Now, put it all together back into our equation:

$(x^2 - 14x + 49) + (m^2x^2 - 8mx + 16) = 20$

Let's group the terms by powers of $x$. This is going to turn into a quadratic equation in terms of $x$. We want to collect all the $x^2$ terms, all the $x$ terms, and all the constant terms.

$(1 + m^2)x^2 + (-14 - 8m)x + (49 + 16) = 20$

Combine the constant terms: $49 + 16 = 65$.

$(1 + m^2)x^2 + (-14 - 8m)x + 65 = 20$

Finally, move the 20 to the left side to set the equation to zero, which is the standard form for a quadratic equation ($Ax^2 + Bx + C = 0$):

$(1 + m^2)x^2 + (-14 - 8m)x + (65 - 20) = 0$

$(1 + m^2)x^2 + (-14 - 8m)x + 45 = 0$

And there we have it! A quadratic equation in $x$. The coefficients are:

A = $1 + m^2$ B = $-14 - 8m$ C = $45$

This quadratic equation represents the $x$-coordinates of the intersection points. The number of solutions for $x$ tells us the number of intersection points. If we get two distinct real solutions for $x$, it means our line intersects the circle at two distinct points. If we get exactly one real solution, the line is tangent. If we get no real solutions (complex solutions), the line misses the circle.

The Condition for Two Distinct Points: The Discriminant

Alright guys, we've got our quadratic equation: $(1 + m^2)x^2 + (-14 - 8m)x + 45 = 0$. Now, how do we ensure there are two distinct points of intersection? This is where the discriminant comes into play. For any quadratic equation in the form $Ax^2 + Bx + C = 0$, the discriminant is given by the formula $\Delta = B^2 - 4AC$. The value of the discriminant tells us about the nature of the roots (solutions) of the quadratic equation:

• If $\Delta > 0$, there are two distinct real roots.
• If $\Delta = 0$, there is exactly one real root (a repeated root).
• If $\Delta < 0$, there are no real roots (two complex conjugate roots).

Since we want two distinct points of intersection, we need our quadratic equation in $x$ to have two distinct real roots. This means the discriminant must be greater than zero ($\Delta > 0$).

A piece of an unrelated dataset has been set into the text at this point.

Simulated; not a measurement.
{"formula": "LaIrSbO6", "space_group": "P312", "property": "dielectric response", "method": {"name": "PBEsol+U (U = 2.5 eV on Ir) perturbation theory, at 0 K, in its magnetic order and averaged over that order's domains", "program": "dft", "known_error": "In our tests of PBEsol on magnetic insulators, nearly all with a U, the electronic permittivity was typically 17% above the measured one (17 crystals, whose mean errors ran from 5 to 40%), and the static one typically 15% off, mostly too high, and at worst by about 43% (19, many measured at room temperature), but no tested crystal had a moment on a 4d or 5d metal."}, "notes": ["The indices and the reflectance, at normal incidence, hold well below the gap and above the vibrations, and the polarisability is by Clausius and Mossotti's relation. A single permittivity is a mean over directions, and the single index and the reflectance follow from the mean electronic permittivity. The principal indices are listed lowest first, and the birefringence is their spread.", "Tensors have x along a and y in the plane of a and b, and a Born tensor is that of the atom at its site's listed position, with a row for each direction of the field.", "The listed frequencies are harmonic, at Γ and transverse, with each degenerate set given once. Stability away from Γ wasn't calculated.", "The static permittivity is for a cell that keeps its shape, so it leaves out any part from a piezoelectric strain.", "The values leave out spin–orbit coupling.", "The remaining notes are on the crystal's structure and ground state.", "The magnetic orders were compared without spin–orbit coupling, which is strong on Ir, and can change which is lowest.", "r²SCAN can choose the wrong magnetic order, or give one to a crystal that really has none."], "caution": "Some of these results are doubtful; see the notes after them.", "values": {"static_permittivity": 15.6, "electronic_permittivity": 5.88, "ionic_permittivity": 9.71, "refractive_index": 2.42, "principal_refractive_indices": [2.161, 2.545, 2.545], "birefringence": 0.384, "reflectance_below_the_gap": 0.173, "electronic_polarisability_Å3_per_formula_unit": 18.4, "static_permittivity_tensor": [[16.5, 0, 0], [0, 16.5, 0], [0, 0, 13.8]], "electronic_permittivity_tensor": [[6.48, 0, 0], [0, 6.48, 0], [0, 0, 4.67]], "born_charges_e": [{"site": "La", "mean": 4.73, "tensor": [[4.27, 0, 0], [0, 4.27, 0], [0, 0, 5.65]]}, {"site": "Ir", "mean": 3.12, "tensor": [[3.56, 0, 0], [0, 3.56, 0], [0, 0, 2.24]]}, {"site": "Sb", "mean": 4.57, "tensor": [[5.43, 0, 0], [0, 5.43, 0], [0, 0, 2.86]]}, {"site": "O", "mean": -2.07, "tensor": [[-2.08, -0.26, 0.18], [-0.45, -2.34, -0.92], [0.28, -0.97, -1.79]]}], "infrared_active_frequencies_cm-1": [118, 121, 168, 218, 247, 268, 281, 482, 494, 504, 550, 568, 602], "permittivity_that_each_adds": [2.01, 3.23, 0.09, 0.36, 0.24, 0.84, 0.02, 1.58, 0.59, 0.08, 0.61, 0.04, 0.03], "other_optical_frequencies_cm-1": [298, 570, 665], "highest_polar_longitudinal_frequency_cm-1": 664}, "structure": {"cell": {"a": 5.294, "c": 5.181}, "sites": [["La", "1a", 0, 0, 0], ["Ir", "1d", "1/3", "2/3", 0.5], ["Sb", "1f", "2/3", "1/3", 0.5], ["O", "6l", -0.0009, 0.3649, 0.2903]], "relaxed_in": "r²SCAN", "starting_structure": "a calculated one, made by putting other elements into a structure from the Materials Project or the Crystallography Open Database and relaxing it with the learned potential PET-OMat"}, "ground_state": {"method": "r²SCAN", "program": "dft", "energy_above_hull_meV_per_atom": 61, "magnetic_order": "ferromagnetic", "kind_of_order_is_decided_in_this_method": false}, "notes_on_the_results": {"notes": ["In r²SCAN the gap is under 0.3 eV, so the crystal was relaxed again in PBEsol+U, with a U of 2.5 eV on Ir. These results are for that crystal, and the structure that is given is the one from which it began. The new cell is 1.0% smaller, and its gap on the k-mesh is 0.55 eV.", "The k-mesh may be coarse for the vibrations. It wasn't refined further, since a small error in their forces would change the static permittivity by under 4%.", "The least direct gap is only 0.63 eV in PBEsol+U, whose gaps are usually too narrow, so the electronic permittivity and the figures that grow with it may be too large. In our tests r²SCAN's ε∞ was 7% above measurement in GaAs, but 29% in Cu₂O, whose band edge has d states.", "Of the 9.71 that the ions add to the mean permittivity, 3.23 comes from the vibration at 121 cm⁻¹ (kinetic energy 74% La and 14% Ir), 2.01 from that at 118 cm⁻¹ (50% La, 28% Ir and 19% O) and 1.58 from that at 482 cm⁻¹ (88% O). The polar vibrations' mean frequency, weighted by what each adds and taken over inverse squares, is 155 cm⁻¹.", "The lowest optical vibration's kinetic energy is 50% La, 28% Ir and 19% O, and the highest one's 100% O.", "With so narrow a gap the electronic permittivity can be far off.", "The remaining notes are on the crystal's structure and ground state.", "The magnetic order is undecided, since the lowest states are too close to rank with confidence.", "A distortion to a lower symmetry strains the crystal by up to 1.3% and shifts atoms by up to 0.04 Å, which is averaged out in the structure that is given.", "Without a U, the gap in r²SCAN of a compound with moments on an open d shell can be several times too narrow."]}, "run_times": {"this_property": ["PBEsol+U single point, 5 runs (9 atoms, spin-polarised): from 9 s (48 k-points, light settings) to 56 s (384 k-points) on 4 vCPUs (Intel Xeon), summing to 1.7 min.", "PBEsol+U search for the lowest filling of the orbitals, 2 runs (9 atoms, 3×3×3 k-mesh, spin-polarised, light settings): 10 to 46 s each on 4 vCPUs (Intel Xeon).", "PBEsol+U relaxation, 2 runs (9 atoms, spin-polarised): 22 s (300 k-points, 2 steps) and 27 s (144 k-points, 10 steps) on 16 vCPUs (Intel Xeon).", "PBEsol+U single point with band energies (9 atoms, 300 k-points, bands at 272 k-points, spin-polarised): 27 s on 16 vCPUs (Intel Xeon).", "PBEsol+U single point with band energies (9 atoms, 300 k-points, bands at 20 k-points, spin-polarised): 40 s on 4 vCPUs (Intel Xeon).", "PBEsol+U DFPT Γ-point phonons, permittivity and Born charges with their ground state (9 atoms, 300 k-points, further k-points of its own for the field's response, spin-polarised): 2.8 min on 16 vCPUs (Intel Xeon).", "Together these used 78 vCPU-minutes."]}}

Let's plug in our coefficients A, B, and C into the discriminant formula:

A = $1 + m^2$ B = $-14 - 8m$ C = $45$

$\Delta = (-14 - 8m)^2 - 4(1 + m^2)(45)$

First, let's simplify $(-14 - 8m)^2$. We can factor out a -1: $(-1(14 + 8m))^2 = (14 + 8m)^2$. Now expand this:

$(14 + 8m)^2 = 14^2 + 2(14)(8m) + (8m)^2 = 196 + 224m + 64m^2$.

Next, let's simplify $4(1 + m^2)(45)$. Multiply the constants first: $4 \times 45 = 180$. So, we have $180(1 + m^2)$.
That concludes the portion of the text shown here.